Who authored the books of Samuel and when are not known. According to 1 Chr. 29:29, the events of King David’s reign were written in the records of the prophets Samuel, Nathan, and Gad. This shows that the books of Samuel were based on the written accounts of several different prophets. An editor later compiled and organized these writings into one book. Samuel could not have been the author of the book as a whole since his death is recorded in 1 Sam. 25:1 and 28:3. The Hebrew title Samuel most likely refers to Samuel not as the author but as the key figure who established the monarchy by anointing Saul and David as the first kings of Israel.

Different parts of the books of Samuel were gathered from different sources into a final narrative story. The final editing was probably made no later than the 900s BC (shortly after the life of David) since 1 Sam. 27:6 states that the city of Ziklag “has belonged to the kings of Judah to this day.” This was not true after the 900s BC.

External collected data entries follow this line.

Relaxed structures: AgZnInS3

In AgZnInS3, a fraction x of the S atoms was replaced by Se. Every composition used one cell of 12 atoms with 6 of these sites, and the atoms and the lattice relaxed.

AgZnInS3 (Cm), relaxed in r2SCANh:
{"group": "Cm", "cell": {"a": 13.308, "b": 3.957, "c": 5.753, "beta": 115.58}, "sites": [["Ag", "2a", 0.004, 0, 0.0166], ["In", "2a", 0.3338, 0, 0.3493], ["S", "2a", 0.0064, 0.5, 0.7391], ["S", "2a", 0.1723, 0, 0.4544], ["S", "2a", 0.3218, 0.5, 0.0735], ["Zn", "2a", 0.1625, 0.5, 0.6661]]}

AgZnInSeS2 (P1), relaxed in PBEsol (doubtful: it relaxed to a cell whose proportions differ from the given one's by over 8%):
12
Lattice="-4.231 -1.99 -5.2077 -6.7018 1.9999 0.0099 2.4631 3.9838 -5.2166" pbc="T T T"
Ag -8.324 3.847 -10.287
In -4.864 4.017 -8.603
S -7.282 3.979 -8.048
Zn -7.888 1.999 -6.927
S -3.504 3.963 -6.583
Se -3.538 0.019 -6.445
Ag -4.293 2.133 -5.08
Se -0.024 3.979 -4.907
S -6.789 2.015 -4.823
In -0.681 1.974 -3.379
S -3.114 2.015 -2.879
Zn -3.738 0.006 -1.832

AgZnInSeS2 (P1), relaxed in r2SCANh:
12
Lattice="-4.2658 -2.0017 -5.2685 -6.7563 2.0056 0.0117 2.4867 4.0028 -5.2785" pbc="T T T"
Ag -8.402 3.857 -10.394
In -4.9 4.032 -8.706
S -7.307 3.993 -8.123
Zn -7.951 2.005 -7.006
S -3.524 3.985 -6.708
Se -3.561 0.013 -6.563
Ag -4.317 2.143 -5.134
S -6.881 2.019 -4.858
Se -0.066 3.995 -4.945
In -0.68 1.981 -3.418
S -3.102 2.022 -2.89
Zn -3.765 0.003 -1.856

Ag2Zn2In2Se3S3 (P1), relaxed in PBEsol (doubtful: it relaxed to a cell whose proportions differ from the given one's by over 8%):
12
Lattice="-4.2634 -2.0131 -5.254 -6.7386 2.0119 0.0025 2.4764 4.0266 -5.2572" pbc="T T T"
Ag -8.419 3.896 -10.374
In -4.922 4.023 -8.642
S -7.358 4.019 -8.131
Zn -7.993 2.01 -7.071
S -3.532 4.033 -6.629
Se -3.578 0.001 -6.503
Ag -4.15 2.154 -5.141
Se -6.773 2.018 -4.904
Se -0.056 4.015 -4.924
In -0.704 2.011 -3.384
S -3.135 2.014 -2.885
Zn -3.772 -0.003 -1.833

Ag2Zn2In2Se3S3 (P1), relaxed in r2SCANh:
12
Lattice="-4.2956 -2.0217 -5.3188 -6.7895 2.0206 0.0025 2.4952 4.0445 -5.3224" pbc="T T T"
Ag -8.488 3.909 -10.496
In -4.956 4.041 -8.753
S -7.381 4.037 -8.213
Zn -8.05 2.021 -7.155
S -3.555 4.047 -6.761
Se -3.6 0.001 -6.627
Ag -4.185 2.164 -5.193
Se -0.099 4.033 -4.967
Se -6.863 2.028 -4.944
In -0.703 2.022 -3.425
S -3.125 2.025 -2.9
Zn -3.798 -0.003 -1.86

Ag2Zn2In2Se5S (P1), relaxed in PBEsol (doubtful: it relaxed to a cell whose proportions differ from the given one's by over 8%):
12
Lattice="-4.3317 -2.0449 -5.3295 -6.8575 2.0446 0.011 2.5257 4.0886 -5.34" pbc="T T T"
Ag -1.796 2.045 -10.622
In -4.977 4.088 -8.788
Se -7.515 4.088 -8.281
Zn -8.111 1.975 -7.14
Se -3.613 0.02 -6.663
Se -3.59 4.068 -6.644
Ag -4.254 2.043 -5.144
Se -6.887 2.046 -4.968
Se -0.058 4.086 -4.983
In -0.697 2.044 -3.468
S -3.141 2.045 -2.921
Zn -3.774 0.07 -1.817

Ag2Zn2In2Se5S (P1), relaxed in r2SCANh:
12
Lattice="-4.363 -2.0533 -5.3843 -6.9083 2.0525 0.0123 2.5457 4.1054 -5.3962" pbc="T T T"
Ag -1.814 2.051 -10.712
In -5.007 4.105 -8.882
Se -7.532 4.105 -8.348
Zn -8.171 1.986 -7.217
Se -3.633 0.014 -6.776
Se -3.61 4.09 -6.76
Ag -4.286 2.052 -5.194
Se -6.979 2.055 -5.001
Se -0.098 4.102 -5.016
In -0.696 2.051 -3.503
S -3.128 2.054 -2.93
Zn -3.801 0.067 -1.837

AgZnInSe3 (Cm), relaxed in r2SCANh:
{"group": "Cm", "cell": {"a": 13.917, "b": 4.149, "c": 6.014, "beta": 115.59}, "sites": [["Ag", "2a", 0.0034, 0, 0.0128], ["In", "2a", 0.3338, 0, 0.3506], ["Se", "2a", 0.0068, 0.5, 0.7447], ["Se", "2a", 0.17, 0, 0.45], ["Se", "2a", 0.3238, 0.5, 0.0736], ["Zn", "2a", 0.163, 0.5, 0.6673]]}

The purpose of the books of Samuel is to demonstrate that true human kingship is acknowledging and submitting to the person and will of Yahweh as the ultimate sovereign authority over creation and the nations. Unlike in other nations, being king is not about building and maintaining a political, military, and economically powerful nation but about submitting to the will of Yahweh as His image bearer. If one does this, then Yahweh will build the nation according to His purposes, which will bring greater blessings and meaning than anything a human king could ever create on his own. The purpose of kingship is tied directly to Yahweh’s relationship with the king and Israel, which reaches a new level with the Davidic Covenant (2 Sam. 7:1-17; 23:1-7). True kingship is obtained when the king in Israel subjects himself to the prophet through whom Yahweh communicates His will. Obedience to the word of Yahweh spoken through the prophet is the necessary condition for a king to be acceptable to Yahweh.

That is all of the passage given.